Benefits of changing: cpu_map.xml and QEMU won't need to match exactly, anymore. The definitions exposed by libvirt could be completely different from the definitions in QEMU, as long as libvirt probes for CPU model information and uses the right flags in the command-line to make QEMU expose what libvirt users expect.

Challenge: the resulting CPU features depend on many factors:

  • Chosen CPU model name (of course)
  • accel=kvm option (CPU models are different in TCG and KVM models)
  • machine-type
  • Host CPU vendor (unless explicit "vendor" option is used)
  • Host CPU capabilities (not valid anymore, as long as "enforce" is used)
  • Host kernel capabilities (not valid anymore, as long as "enforce" is used)
  • kernel-irqchip option (not valid anymore, as long as "enforce" is used)
Solution: start a paused VM with no devices, but with the right machine-type and right CPU model.
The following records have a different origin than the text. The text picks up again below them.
Relaxed structures: Y3Sc3IrTe2

One point defect at a time was put into Y3Sc3IrTe2: Sc vacancy; Ir interstitial; N interstitial. The perfect cell has 27 atoms. Its lattice was held, and the atoms relaxed.

Y3Sc3IrTe2 (P31m), relaxed in r2SCAN:
{"group": "P31m", "cell": {"a": 7.985, "c": 4.002}, "sites": [["Ir", "1a", 0, 0, 0.0001], ["Sc", "3c", 0, 0.7702, 0.4999], ["Te", "2b", "1/3", "2/3", 0.5001], ["Y", "3c", 0, 0.3896, 0]]}

Y3Sc3IrTe2 (P31m), relaxed in PBEsol:
{"group": "P31m", "cell": {"a": 7.892, "c": 3.928}, "sites": [["Ir", "1a", 0, 0, 0], ["Sc", "3c", 0, 0.7663, 0.5001], ["Te", "2b", "1/3", "2/3", 0.4999], ["Y", "3c", 0, 0.3928, 0]]}

A neutral Sc vacancy in Y3Sc3IrTe2 (P31m), 27-atom cell, relaxed in r2SCAN:
26
Lattice="-3.9926 6.9154 4.0021 -3.9926 -6.9154 4.0021 7.9852 0 4.0021" pbc="T T T"
Sc 0.875 -1.599 2.014
Sc 0.875 1.599 2.014
Sc -1.855 0 2.264
Y -1.62 -2.774 3.988
Ir 0.258 0 4.026
Y 3.188 0 4.01
Y -1.62 2.774 3.988
Sc -1.844 0 5.731
Te -0.074 -4.565 6.037
Te 3.937 -2.39 6.005
Te -4.026 -2.322 5.974
Sc 0.895 -1.625 6.019
Sc 0.895 1.625 6.019
Te -4.026 2.322 5.974
Te 3.937 2.39 6.005
Te -0.074 4.565 6.037
Ir 0.143 0 7.938
Y 2.408 -4.458 8.007
Y -1.596 -2.45 8.016
Ir -7.755 0 8.035
Y -4.831 0 8.017
Y 3.12 0 7.982
Y -1.596 2.45 8.016
Y 2.408 4.458 8.007
Sc 0.931 -1.538 9.981
Sc 0.931 1.538 9.981

A neutral Sc vacancy in Y3Sc3IrTe2 (P31m), 27-atom cell, relaxed in PBEsol:
26
Lattice="-3.946 6.8347 3.9278 -3.946 -6.8347 3.9278 7.892 0 3.9278" pbc="T T T"
Sc 0.914 -1.581 1.952
Sc 0.914 1.581 1.952
Sc -1.844 0 2.177
Y -1.576 -2.731 3.909
Y 3.175 0 3.935
Y -1.576 2.731 3.909
Ir 0.134 0 3.951
Sc -1.849 0 5.679
Te -0.072 -4.504 5.929
Te -3.967 -2.299 5.854
Te 3.915 -2.336 5.894
Sc 0.922 -1.594 5.949
Sc 0.922 1.594 5.949
Te -3.967 2.299 5.854
Te 3.915 2.336 5.894
Te -0.072 4.504 5.929
Y 2.383 -4.356 7.836
Ir -0.007 0 7.813
Y 3.112 0 7.834
Y 2.383 4.356 7.836
Y -1.594 -2.497 7.889
Ir -7.749 0 7.875
Y -4.753 0 7.865
Y -1.594 2.497 7.889
Sc 0.941 -1.549 9.781
Sc 0.941 1.549 9.781

A neutral Ir interstitial in Y3Sc3IrTe2 (P31m), 27-atom cell, relaxed in r2SCAN:
28
Lattice="-3.9926 6.9154 4.0021 -3.9926 -6.9154 4.0021 7.9852 0 4.0021" pbc="T T T"
Sc 1.064 -1.75 2.428
Sc -1.847 -0.07 2.428
Y -1.551 -2.918 4.027
Y 3.468 0.009 4.008
Ir 6.75 0.186 4.04
Ir 0.298 0.284 3.978
Y -1.525 2.892 4.008
Ir -3.013 5.822 4.04
Sc -3.079 -5.564 5.626
Te 0.064 -4.692 5.875
Te -3.895 -2.406 5.875
Sc 0.966 -1.624 5.904
Sc -1.688 -0.091 5.904
Te 4.051 -2.379 6.037
Sc 1.072 1.625 5.995
Te -3.885 2.203 6.037
Te 4.008 2.328 6.033
Te 0.213 4.519 6.033
Y -1.569 -2.949 7.802
Y 2.313 -4.152 7.939
Y -4.552 -0.189 7.939
Y 3.177 -0.001 7.995
Ir 0.235 0.176 7.98
Y -1.389 2.635 7.995
Y 2.574 4.227 8.108
Sc 1.003 -1.745 9.66
Sc -1.812 -0.12 9.66
Sc 0.91 1.344 10.33

A neutral Ir interstitial in Y3Sc3IrTe2 (P31m), 27-atom cell, relaxed in PBEsol:
28
Lattice="-3.946 6.8347 3.9278 -3.946 -6.8347 3.9278 7.892 0 3.9278" pbc="T T T"
Sc 0.905 1.337 1.612
Sc 1.067 -1.747 2.407
Sc -1.847 -0.064 2.407
Y -1.54 -2.896 3.94
Y 3.44 0.016 3.933
Ir 0.281 0.257 3.935
Y -1.507 2.873 3.933
Ir 6.666 0.186 3.962
Ir -2.973 5.752 3.962
Te 0.068 -4.63 5.763
Te -3.845 -2.371 5.763
Sc 0.967 -1.625 5.803
Sc -1.692 -0.09 5.803
Te 4.012 -2.343 5.922
Sc 1.085 1.65 5.902
Te -3.836 2.189 5.922
Te 3.984 2.293 5.927
Te 0.193 4.482 5.927
Y -1.573 -2.954 7.67
Y 2.296 -4.083 7.787
Y -4.486 -0.168 7.787
Y 3.161 0.003 7.848
Ir 0.212 0.137 7.8
Y -1.379 2.624 7.848
Y 2.535 4.162 7.956
Sc 0.998 -1.743 9.453
Sc -1.81 -0.122 9.453
Sc 0.903 1.335 10.109

A neutral N interstitial in Y3Sc3IrTe2 (P31m), 27-atom cell, relaxed in r2SCAN:
28
Lattice="-3.9926 6.9154 4.0021 -3.9926 -6.9154 4.0021 7.9852 0 4.0021" pbc="T T T"
Sc -1.794 -0.021 2.012
Sc 0.961 1.57 2.01
Sc 0.98 -1.644 2.152
Ir -4.007 -6.84 4.02
Y -1.522 -2.733 4.006
Y 3.173 -0.022 4.006
Ir -0.112 0.249 4.015
Y -1.654 2.917 4.018
N -2.878 5.036 4.024
Te -3.926 -2.322 5.927
Te 4.019 2.266 5.927
Te 0.018 -4.663 5.99
Te 4.075 -2.321 5.991
Sc 0.936 -1.569 5.976
Sc -1.811 -0.04 5.973
Sc 0.986 1.576 5.972
Te -4.004 2.191 6.089
Te 0.151 4.59 6.088
Y 2.472 -4.23 7.972
Y -1.534 -2.707 7.968
Y -4.945 -0.181 8.032
Y 3.156 0.002 7.969
Ir -0.069 0.175 7.96
Y -1.514 2.677 8.022
Y 2.675 4.219 8.032
Sc 0.975 -1.636 9.893
Sc -1.769 -0.04 10.021
Sc 0.965 1.538 10.024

Use QMP QOM commands to query for CPU flags (especially the properties starting with the "f-" prefix).
Dependency: X86CPU feature properties ("f-*" properties).
Limitation: requires a live QEMU process with the right machine-type/CPU-model to be started, to make the query.
Limitation: requires starting a new QEMU process for each machine-type/CPU-model pair that is going to be queried.

Problem: qemu -machine machine -cpu model will create CPU objects where the CPU features are already filtered based on host capabilities.
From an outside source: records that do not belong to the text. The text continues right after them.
Relaxed structures: I4/m Ti5Se4(110) on Fm-3m Au(110)

3 cells of Ti5Se4(110) on 6 of Au(110), with [1-1-3] along [1-1-4]; the film is strained by +4.3% and −3.7% in the plane and −0.1% along its normal. The learned potential PET-MAD placed the film on the substrate, for up to three pairs of terminations. DFT then relaxed up to 6 Å on each side of the interface, with the rest of the substrate held and the rest of the film rigid, and the same atoms of each slab alone.

The interface (48 Au, 24 Se and 30 Ti atoms), relaxed in r2SCAN+rVV10:
102
Lattice="2.9074 8.2232 0 -8.722 0 0 0 0 38.4" pbc="T T F"
Au -7.262 2.052 7.412
Au -4.355 2.052 7.412
Au -1.448 2.052 7.412
Au -4.355 6.164 7.412
Au -1.448 6.164 7.412
Au 1.46 6.164 7.412
Au -5.81 4.108 8.671
Au -2.903 4.108 8.671
Au 0.004 4.108 8.671
Au -5.81 8.22 8.671
Au -2.903 8.22 8.671
Au 0.004 8.22 8.671
Au -7.264 2.054 10.255
Au -4.357 2.054 10.255
Au -1.45 2.054 10.255
Au -4.357 6.166 10.255
Au -1.45 6.166 10.255
Au 1.458 6.166 10.255
Au -8.72 0.001 11.669
Au -5.813 0.001 11.669
Au -2.906 0.001 11.669
Au -5.813 4.112 11.669
Au -2.906 4.112 11.669
Au 0.001 4.112 11.669
Au -1.475 2.067 13.143
Au -4.35 6.166 13.15
Au 1.443 6.16 13.139
Au -7.258 2.05 13.158
Au -4.371 2.051 13.168
Au -1.466 6.182 13.163
Au -0.012 0.005 14.495
Au -2.932 0.012 14.571
Au -5.816 4.104 14.559
Au -2.916 4.106 14.6
Au -0.006 4.097 14.563
Au -5.829 0.013 14.662
Au -1.494 2.072 16.076
Au -4.36 6.137 16.073
Au -1.461 6.186 16.113
Au 1.403 6.174 16.053
Au -7.226 2.04 16.15
Au -4.409 2.064 16.199
Au -0.012 0.018 17.255
Au -5.892 4.166 17.385
Au -0.078 8.22 17.388
Au 0.02 4.062 17.452
Au -2.82 4.179 17.462
Au -2.996 8.059 17.683
Se -1.862 0.615 19.74
Ti -1.23 3.153 19.702
Ti -3.147 5.925 19.675
Se -5.741 6.079 19.732
Ti -7.93 0.353 19.784
Se -3.824 3.335 19.81
Se -7.473 2.815 20.466
Se -0.671 5.578 20.462
Se -5.46 0.11 20.553
Ti -3.52 1.485 21.515
Ti -5.484 4.225 21.496
Ti 1.325 6.97 21.47
Ti -0.61 1.495 21.949
Ti -2.558 4.265 21.928
Ti -4.464 6.965 21.932
Ti -6.454 1.504 22.436
Ti 0.331 4.222 22.397
Ti -1.572 6.949 22.435
Se -2.507 0.138 23.436
Se -4.458 2.894 23.44
Se -6.398 5.637 23.421
Ti -1.962 2.59 24.103
Ti -3.902 5.348 24.099
Ti -5.827 8.084 24.113
Se 0.617 2.378 24.194
Se -1.315 5.1 24.194
Se -3.245 7.854 24.192
Se -2.789 2.006 26.521
Se -4.727 4.747 26.521
Se 2.057 7.488 26.521
Ti -0.211 1.779 26.557
Ti -2.149 4.52 26.557
Ti -4.088 7.261 26.557
Se -6.426 1.496 27.294
Se 0.357 4.237 27.294
Se -1.581 6.978 27.294
Ti -2.508 0.152 28.286
Ti -4.446 2.893 28.286
Ti -6.384 5.635 28.286
Ti -8.331 0.146 28.718
Ti -1.547 2.887 28.718
Ti -3.485 5.628 28.718
Ti -5.43 0.144 29.247
Ti -7.368 2.885 29.247
Ti -0.584 5.627 29.247
Se -3.459 1.534 30.252
Se -5.398 4.275 30.252
Se 1.386 7.016 30.252
Ti -0.944 1.257 30.69
Ti -2.882 3.998 30.69
Ti -4.821 6.739 30.69
Se -7.133 0.993 30.999
Se -0.35 3.734 30.999
Se -2.288 6.475 30.999

The strained slab of I4/m Ti5Se4(110) alone (24 Se and 30 Ti atoms), relaxed in r2SCAN+rVV10:
54
Lattice="2.9074 8.2232 0 -8.722 0 0 0 0 25.6" pbc="T T F"
Se -1.836 0.637 7.142
Se -3.774 3.378 7.142
Se -5.713 6.12 7.142
Ti -8.03 0.369 7.454
Ti -1.246 3.11 7.454
Ti -3.184 5.851 7.454
Se -5.515 0.092 7.893
Se -7.453 2.833 7.893
Se -0.669 5.574 7.893
Ti -3.552 1.479 8.893
Ti -5.491 4.221 8.893
Ti 1.293 6.962 8.893
Ti -0.629 1.491 9.411
Ti -2.567 4.232 9.411
Ti -4.506 6.973 9.411
Ti -6.431 1.5 9.851
Ti 0.353 4.242 9.851
Ti -1.585 6.982 9.851
Se -2.527 0.148 10.844
Se -4.465 2.889 10.844
Se -6.404 5.631 10.844
Ti -1.968 2.599 11.532
Ti -3.906 5.34 11.532
Ti -5.845 8.082 11.532
Se 0.619 2.373 11.621
Se -1.32 5.114 11.621
Se -3.258 7.855 11.621
Ti -0.23 1.773 13.992
Se -2.807 2 13.957
Ti -2.168 4.514 13.992
Se -4.745 4.741 13.957
Ti -4.106 7.255 13.992
Se 2.038 7.482 13.957
Se -6.445 1.49 14.729
Se 0.339 4.231 14.729
Se -1.599 6.972 14.729
Ti -2.526 0.146 15.721
Ti -4.464 2.888 15.721
Ti -6.402 5.629 15.721
Ti -8.349 0.14 16.153
Ti -1.565 2.881 16.153
Ti -3.504 5.622 16.153
Ti -5.449 0.138 16.683
Ti -7.387 2.879 16.683
Ti -0.603 5.62 16.683
Se -3.478 1.528 17.687
Se -5.416 4.269 17.687
Se 1.368 7.01 17.687
Ti -0.963 1.251 18.125
Ti -2.901 3.992 18.125
Ti -4.839 6.733 18.125
Se -7.152 0.987 18.434
Se -0.368 3.728 18.434
Se -2.306 6.469 18.434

  • Using "enforce" wouldn't solve it, because then QEMU would abort, and QMP would be unavailable.
  • Using "check" wouldn't solve it either, because the features are always filtered out when the CPU is created.
Solution: see proposal about adding a "removed-features" property.

Requirement: the resulting CPU features for a given host-CPU-vendor + machine-type + CPU-model combination must not ever change, on any future QEMU version.

This should allow libvirt to safely cache CPU model data, even if the QEMU binary changes.

Requirement: libvirt needs to know if a specific CPU model can be used in the current host.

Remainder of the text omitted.